Syracuse University
Syracuse, New York, U. S. A.
Improvements of turbomachine blade aerodynamic performance require proper tailoring of the three-dimensional blade profile. At the present time, techniques employed to arrive at the initial blade shapes are at most quasi-3D. The quasi-3D blade design module typically consists of two steps: a flow-condition specification step for each blade row and a blade-geometry definition step. In the first step, an axisymmetric throughflow method with built-in loss/blockage correlations is used to select the radial work or flow-angle distributions for each blade row so as to maximize the efficiency of the multistage machine. The second step in the quasi-3D blade design module involves the use of families of standard profile shapes with correlated performance to generate the blade geometries. Because these methods model the highly complex three-dimensional flowfield in the endwall regions (secondary flows and clearance effects) and multistage effects (streamwise vorticity and unsteady wakes) through experimental correlations, they are often not reliable (e.g. designs that are outside the region of validity of the correlations).

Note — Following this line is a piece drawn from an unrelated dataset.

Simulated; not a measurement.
{"formula": "CaNiIrSi2", "space_group": "I-4m2", "property": "electric field gradients and quadrupole couplings", "method": {"name": "r²SCAN", "program": "our DFT code", "known_error": "In our tests on 74 crystals, none a known magnet or with a U, 83 quadrupole couplings lay typically 10% from the measured ones, but small ones can be far off, and in four salts with nearly degenerate d orbitals Fe's Mössbauer splittings were mostly 1.6 to 3 times too large."}, "notes": ["The gradients are for atoms at rest. Vzz is the tensor's principal value of largest size. A coupling is the size of eQVzz/h, for the isotope's tabulated quadrupole moment Q (Stone, IAEA, INDC(NDS)-0833, 2021). The gradients are calculated with harder PAW data than usual, which can change the gradients at elements other than Ir by about a tenth.", "Spin–orbit coupling is left out, which can move the gradients at and beside Ir. In our tests it moved some heavy elements' by next to nothing, and Bi's in Bi₂Se₃ by over half.", "The gradient at Ni and Ir is less sure than the known error says. In our repeats of gradients over 0.3 × 10²¹ V/m² that passed our other checks, our DFT code's and VASP's sizes differed by over a quarter at 17 of 48 sites of Ni and 12 of 44 of Ir, against 4% of all others.", "The gradients are those of the magnetic state, whose order, uneven filling of the orbitals or slight distortion can give a site a gradient or an asymmetry that the structure's symmetry forbids. Where it makes a site's atoms differ, the largest is given. An NQR line leaves out the hyperfine field of that order, which would split it."], "caution": "Some of these results are doubtful; see the notes after them.", "structure": {"cell": {"a": 3.985, "c": 10.04}, "sites": [["Ca", "2a", 0, 0, 0], ["Ni", "2c", 0, 0.5, 0.25], ["Ir", "2d", 0, 0.5, 0.75], ["Si", "4e", 0, 0, 0.3748]], "relaxed_in": "r²SCAN", "starting_structure": "a calculated one, made by putting other elements into a structure from the Materials Project or the Crystallography Open Database and relaxing it with the learned potential PET-OMat"}, "values": {"sites": {"Ca": {"Vzz_1e21_V_per_m2": -1.32, "asymmetry": 0.01, "isotope": "43Ca", "quadrupole_coupling_size_MHz": 1.3, "highest_NQR_line_MHz": 0.279}, "Ni": {"Vzz_1e21_V_per_m2": -2.7, "asymmetry": 0.07, "isotope": "61Ni", "quadrupole_coupling_size_MHz": 10.6, "highest_NQR_line_MHz": 5.3}, "Si": {"Vzz_1e21_V_per_m2": -1.83, "asymmetry": 0.16}}}, "ground_state": {"method": "r²SCAN", "program": "our DFT code", "energy_above_hull_meV_per_atom": 21, "magnetic_order": "antiferromagnetic", "kind_of_order_is_decided_in_this_method": false}, "notes_on_the_results": {"notes": ["By Löwdin's projections, Ir's d orbitals hold 8.14 electrons, and dxy + dx²−y² − (dxz + dyz)/2 − dz² is −0.11, with z along the axis of Vzz. These counts move charge from anions to cations, so they compare only between sites with like neighbours, and to about 0.03 electron. A positive imbalance makes Vzz more positive, but uneven p orbitals, which aren't counted, often outweigh it.", "At Ca, Ni and Si, a coarser mesh of k-points may change the gradient by up to a quarter, or by 0.04 × 10²¹ V/m² where it is small.", "The remaining notes are on the crystal's structure and ground state.", "The magnetic order is undecided, since the lowest states are too close to rank with confidence. DFT often gives a metal weak moments that the real one lacks, so this one's may not be real."]}, "run_times": {"this_property": ["Our DFT code, r²SCAN single point with electric field gradients, 2 runs (10 atoms, spin-polarised, 800 eV cutoff): 4.7 min (1,152 k-points) and 8.7 min (2,430 k-points) on 16 vCPUs (AMD EPYC).", "Our DFT code, r²SCAN single point (10 atoms, 600 k-points, spin-polarised): 54 s on 16 vCPUs (AMD EPYC).", "Together these used 3.8 vCPU-hours."]}}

In this talk, we summarize our progress in the development of a fully 3D and viscous inverse method to upgrade the blade generation module used in existing blade design systems. In this inverse method, the following quantities are prescribed: (1) the blade pressure loading distribution, (2) the tangential thickness distribution, and (3) a blade stacking line, and the corresponding blade camber surface is sought after. The inverse method is formulated using the JST finite-volume formulation of the unsteady Navier-Stokes equations for turbulent flows. During the time-marching process to the steady-state solution, fluid is allowed to cross the blade surfaces, and a pressure-jump condition is imposed at the blade surfaces. The blade profile is periodically updated during this time-marching process using the flow-tangency conditions along the blade surfaces. The method is demonstrated for the redesign of a high-speed transonic rotor blade (NASA Rotor 67), a Supersonic ThrougFlow (STF) fan, and an industrial compressor rotor.